Schwartz was also confident that Grassi's recent acquisition of the New York-based firm Pustorino, Puglisi & Co. would positively impact the growth of the Technology Consulting Division. Specifically, Pustorino had financial and international services practices - two areas Grassi had not been in - which will add to the firm's and the tech division's overall service areas and client base.



The tech division's branding and integration efforts also included a new Web site and generating awareness via social media, which also involves partners posting original articles and links to them via Facebook and Twitter. Marketing manager Vicki Mullen has overseen much of this activity over the past year. "We want to be a one-stop shop, going beyond tax and auditing, so we are positioning our partners not just as service providers, but thought leaders," said Mullen. "We're rebranding our partners, pushing the Web and social media to show they are thought leaders and not just partners within a division. Now that we have Chuck[Schwartz], we can push that division and its services."

To continue with its branding push and overall marketing efforts, at the turn of the year Grassi hired a new marketing director in Frank Vitale.
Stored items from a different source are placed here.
Estimates for ideal, clean interfaces

InAs(110)/PbSe(100) was studied in ML-predicted r2SCAN+rVV10, where its work of separation equals 0.32 J/m².
Within ML-predicted r2SCAN+rVV10, Ir₃Si(001)/ZrTe(10-10) is found to have a work of separation of 2.24 J/m².
CaS(100)/Ba₄As₂O(001) was studied in ML-predicted r2SCAN+rVV10, where its work of separation equals 0.49 J/m².
YMg(100)/InTaO₄(110) was studied in ML-predicted r2SCAN+rVV10 (remark: this method failed a lab check: work of separation), where its work of separation equals 3.31 J/m².
Within ML-predicted r2SCAN+rVV10, Nb₃B₄(001)/Re(10-10) is found to have a work of separation of 4.91 J/m².
Within ML-predicted r2SCAN+rVV10, P63/mmc Ho(0001) on F-43m BeSe(111)A (remark: this method failed a lab check: work of separation) is found to have a work of separation of 2.03 J/m².
Within ML-predicted r2SCAN+rVV10, Ni₂Ge(100)/NdAlO₃(01-12) (remark: this method failed a lab check: work of separation) is found to have a work of separation of 1.49 J/m².
P21/m PbTi3O7(100) on Fm-3m Ar(100) was studied in ML-predicted r2SCAN+rVV10, where its work of separation equals 0.23 J/m².
cubic HfO₂(111)/InSe(0001) [P6₃/mmc] was studied in ML-predicted r2SCAN+rVV10, where its work of separation equals 0.24 J/m².
VB₂(10-12)/Na₃AgO₂(110) was studied in ML-predicted r2SCAN+rVV10 (remark: this method failed a lab check: work of separation), where its work of separation equals 2.36 J/m².
Within ML-predicted r2SCAN+rVV10, Cr(110)/Al-terminated Ta₂AlC(0001) (remark: this method has passed no lab check, and failed one on pairs that react) is found to have a work of separation of 3.74 J/m².
YbHg(110)/Ta₂Te₃(20-1) was studied in ML-predicted r2SCAN+rVV10, where its work of separation equals 1.27 J/m².
Within ML-predicted r2SCAN+rVV10, Sb₂S₃(101)/GaP(110) is found to have a work of separation of 0.77 J/m².
Within ML-predicted r2SCAN+rVV10, SrCN₂(11-20)/SrAs(10-10) is found to have a work of separation of 0.79 J/m².
Y₅Si₃(0001)/hexagonal CdSe(0001)B was studied in ML-predicted r2SCAN+rVV10 (remark: this method failed a lab check: work of separation), where its work of separation equals 1.86 J/m².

He had recently served as market development operations, office managing partner, and special initiatives manager at KPMG.

Though only on board for a brief time, Vitale said that he is already seeing the "strength in the Grassi name," and plans to continue on the objective of being seen as one firm. "When I met with Lou, I learned this firm is not scared to take chances and to do what it takes to be seen as a leader. It's not very common for a firm to be proactive and not reactive in this marketplace," said Vitale. "You need a team to work with and Grassi has that mentality. When you come from a business consulting perspective, everything is changing rapidly and you have to adapt. If you change first, you will be a thought leader."